VI
THE FOURTH
PERIOD:
THE DECADENCE
FROM THE
RETIREMENT OF KIYONAGA
TO THE
DEATH OF UTAMARO
(1790-1806)


CHAPTER VI
THE FOURTH PERIOD: THE DECADENCE

From the Retirement of Kiyonaga to the Death of Utamaro (1790-1806)

The change that confronts us as we turn from the period of Kiyonaga to that of Utamaro, Yeishi, and Toyokuni is one whose significance is not at first sight wholly clear. We find the sound and classic figures of Kiyonaga gradually replaced by new and fascinating types—slender drooping bodies, wonderfully piled coiffures, elaborately brocaded robes; and the virile drawing of the earlier master gives way to the sinuous curves and arresting plasticity of the new designers. The favourite types of this time are almost as unreal as those of the Primitives, but they convey a totally different feeling; on the one hand, in their curious perverted way, they are far more realistic than the Primitives ever dreamed of being; and on the other hand, they seem the products of minds weary of reality, who turn to the phantasies of the not wholly normal spirit for their ideals and their consolations.
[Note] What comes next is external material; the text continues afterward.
0.6947], ["Zn", 0.3279, 0.4891, 0.6521], ["Zn", 0.496, 0.326, 0.765], ["O", 0.1118, 0.44, 0.8062], ["Zn", 0.3145, 0.3147, 0.9451], ["O", 0.4807, 0.486, 0.9621], ["O", 0.5268, 0.7067, 0.7524], ["O", 0.9981, 0.5708, 0.6968], ["O", 0.3347, 0.7305, 0.7985], ["Y", 0.3571, 0.0857, 0.7094], ["O", 0.1839, 0.906, 0.8005], ["O", 0.8429, 0.1801, 0.6355], ["O", 0.1434, 0.1511, 0.8097], ["O", 0.7505, 0.1541, 0.9102], ["O", 0.3469, 0.1549, 0.6356], ["O", 0.9712, 0.0084, 0.964], ["O", 0.5787, 0.6926, 0.8096], ["O", 0.6351, 0.9199, 0.868], ["Y", 0.0072, 0.7077, 0.6609], ["O", 0.1386, 0.9441, 0.6844], ["O", 0.2664, 0.3451, 0.9058], ["O", 0.0101, 0.5168, 0.9583], ["O", 0.1434, 0.8331, 0.9597], ["O", 0.0259, 0.1439, 0.6942], ["O", 0.5077, 0.7021, 0.695], ["O", 0.3347, 0.3535, 0.7617], ["Y", 0.0138, 0.3801, 0.6624], ["Zn", 0.706, 0.2194, 0.9459], ["Zn", 0.8002, 0.9998, 0.8444], ["Y", 0.1622, 0.1407, 0.6588], ["Y", 0.2097, 0.8672, 0.8767], ["Zn", 0.0222, 0.941, 0.8206], ["O", 0.6676, 0.4873, 0.7479], ["Y", 0.8046, 0.0155, 0.9393], ["Zn", 0.886, 0.2628, 0.8813], ["O", 0.6548, 0.8289, 0.9608], ["Zn", 0.1807, 0.5369, 0.8605], ["Zn", 0.5048, 0.6632, 0.9444], ["O", 0.9835, 0.9954, 0.634], ["O", 0.7051, 0.9877, 0.6817], ["O", 0.454, 0.1266, 0.7544], ["Y", 0.123, 0.1282, 0.8854], ["Y", 0.3334, 0.1129, 0.8245], ["O", 0.4378, 0.9627, 0.6847], ["Y", 0.4549, 0.4752, 0.8782], ["Y", 0.3561, 0.5603, 0.7806], ["O", 0.5496, 0.2697, 0.8036], ["O", 0.3951, 0.9333, 0.9025], ["Zn", 0.5112, 0.3269, 0.6561], ["O", 0.6865, 0.0052, 0.8091]]}, "definitions": "The barrier for holes is the channel's valence edge less the insulator's, and that for electrons is the insulator's conduction edge less the channel's. By our own rule, the glass's valence edge passes over one filled level for every 20 anions, which in oxides usually puts it 0.2 to 0.7 eV under the highest, and with nitrogen can put it further. Its conduction edge passes over up to as many empty levels that are spread over fewer than ten atoms.", "run_times": ["r²SCAN and HSE06 on the channel's crystal (4 atoms): 11 s on 16 vCPUs (Intel Xeon).", "melt, quench and vibrations of the glass with PET-MAD, 6 runs (117 atoms): 1,657 to 2,624 s each on 4 vCPUs (AMD EPYC).", "r²SCAN relaxation of the glass in the DFT code, 6 runs (117 atoms): 136 to 1,255 s each on 16 vCPUs (AMD EPYC, Intel Xeon).", "levels of the glass in the DFT code, once with HSE06 and twice with dielectric-dependent PBE0, 6 runs (117 atoms): 314 to 1,320 s each on 16 vCPUs (AMD EPYC, Intel Xeon).", "melt and quench of the insulator on the channel with PET-MAD, 10 runs (294 atoms): 1,247 to 6,400 s each on 16 vCPUs (AMD EPYC, Intel Xeon).", "r²SCAN relaxation of the stack in the DFT code, 10 runs (384 atoms): 388 to 863 s each on 16 vCPUs (Intel Xeon)."]}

It must not be supposed, however, that the transition to this style of the Decadence was a sudden one. The painters who had most perfectly assimilated the style of Kiyonaga were the very ones who, in this period, turned to the depiction of figures in which every line betrays the weariness of the hour and its craving for novelty. The apex of creative energy in this art had been reached and the inevitable decline was under way.
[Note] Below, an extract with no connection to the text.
"C left in broken ligands by its first dose": [0, 0, 0, 0, 0, 0, 0]}, "rev-vdW-DF2, if every adsorbate crowds every other": {"50 °C": "no growth of Ru", "75 to 300 °C": "unlimited growth, with solid C favoured", "325 to 525 °C": "unlimited growth", "550 to 650 °C": "unlimited growth, with solid C favoured"}, "rev-vdW-DF2, if a metal atom can join or leave the film with one halogen, as at a kink": {"50 °C": "no growth of Ru, with solid C favoured", "75 to 650 °C": "unlimited growth, with solid C favoured"}}, "one_simulated_cycle": {"about": "Cycle 78 of rev-vdW-DF2's simulation at 75 °C, on each nm². Only the largest amounts are given.", "doses": [{"dose": "Ru3(CO)12", "gases_given_off_less_taken_up": {"CO(g)": 1.4, "H2(g)": 0.7, "Ru3(CO)12(g)": -0.12}, "left_after_its_purge": {"CO*": 11, "I*": 6.9, "H*": 4.0, "Ru(CO)4*": 0.3, "CH*": 0.052}}, {"dose": "CH3CH2I", "gases_given_off_less_taken_up": {"H2(g)": 0.054, "CO(g)": 0.049, "CH3CH2I(g)": -0.0075, "C2H4(g)": 0.0074}, "left_after_its_purge": {"CO*": 12, "I*": 6.9, "H*": 3.9, "CH*": 0.052}}, {"dose": "H2", "gases_given_off_less_taken_up": {"H2(g)": -0.75}, "left_after_its_purge": {"CO*": 12, "I*": 6.9, "H*": 5.4, "CH*": 0.052}}], "atoms_still_piling_up_in_each_cycle": {"I": 0.0075}}, "simulated_window_up_to_400_°C": {"rev-vdW-DF2": "none", "r²SCAN+rVV10": "none", "optB88-vdW": "none", "RPBE": "none", "agreement": "No functional has one.", "rev-vdW-DF2, if every adsorbate crowds every other": "none", "rev-vdW-DF2, if a metal atom can join or leave the film with one halogen, as at a kink": "none", "self-limited growth, without the window's other conditions": {"rev-vdW-DF2": "none", "r²SCAN+rVV10": "100 °C", "optB88-vdW": "none", "RPBE": "none"}}}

Of the forces that produced this decline we have comparatively little knowledge. Fenollosa's account of the social conditions of the period throws some light upon the problem. "It was," he says, "a period of crisis in Tokugawa affairs. The cleavage between the aristocratic and the plebeian strata of Japanese life, which had become placidly conscious of itself in the days of Genroku, now threatened a moral, a social, if not a political disruption. The new factors of popular education—art, prints, illustrated books, the theatre, novels, contact with the Dutch at Nagasaki—all had stimulated the spirit of inquiry and of unrest which had penetrated back in investigation to the facts of the Shogun's usurpation; which wrote new, popular histories of the national life; which gave plays and novels a semi-political aim. This deeper wave of self-consciousness on the part of the people was met by the authorities with sterner repressions. The better elements that might have drifted into improving the popular standards in pleasure and art were driven out by a strict censorship. There was thus a sort of natural, or unnatural, selection which tended to isolate and give prominence to the coarser side of the popular feeling. If the issue were squarely made between Confucius and rank demoralization, there was little resource for the commoner but to choose the latter. Thus there arose a sort of alliance between the theatre and the houses of pleasure on the one hand, and the disaffected among the literary and political agitators upon the other. Men, great men who sowed the seeds of the revolution which ripened in 1868, had to flee for asylum, not to Buddhist temples, but to the labyrinths of the Yoshiwara, where, in the care of a romantic love lavished upon them by its then highly cultivated hetairæ, they could print and disperse, from their hidden presses, seditious tracts which set the heart of the nation on fire. It was not the ideals of a ripe self-consciousness, such as Kiyonaga had attempted; it was a struggle of living desires against outworn conventions and hopeless tyrannies. Hence, the two phases of a new Ukioye art—its pressure outward toward fuller scientific realisms, and its frank recreations in the vulgarities of its surroundings."

In addition to the restlessness growing out of such political conditions, we should remember that it is not the nature of the human race to be satisfied even with perfection for very long. Kiyonaga, with all his placid beauty, could not forever suffice men who felt themselves to be living as passionately "modern" lives as we do to-day. Change was required to keep them interested; and since the idealization of sound vitality could hardly be pushed farther than Kiyonaga had taken it, the obvious path for the artist lay in the direction of fantastic variations on the old theme and in the idealization of the erotic phantoms evoked by uneasy weariness. New refinements had to be introduced; new emotions had to be stirred; and the unending search for novelty led in due time to strained efforts, perverted mannerisms, and distorted outlooks upon life.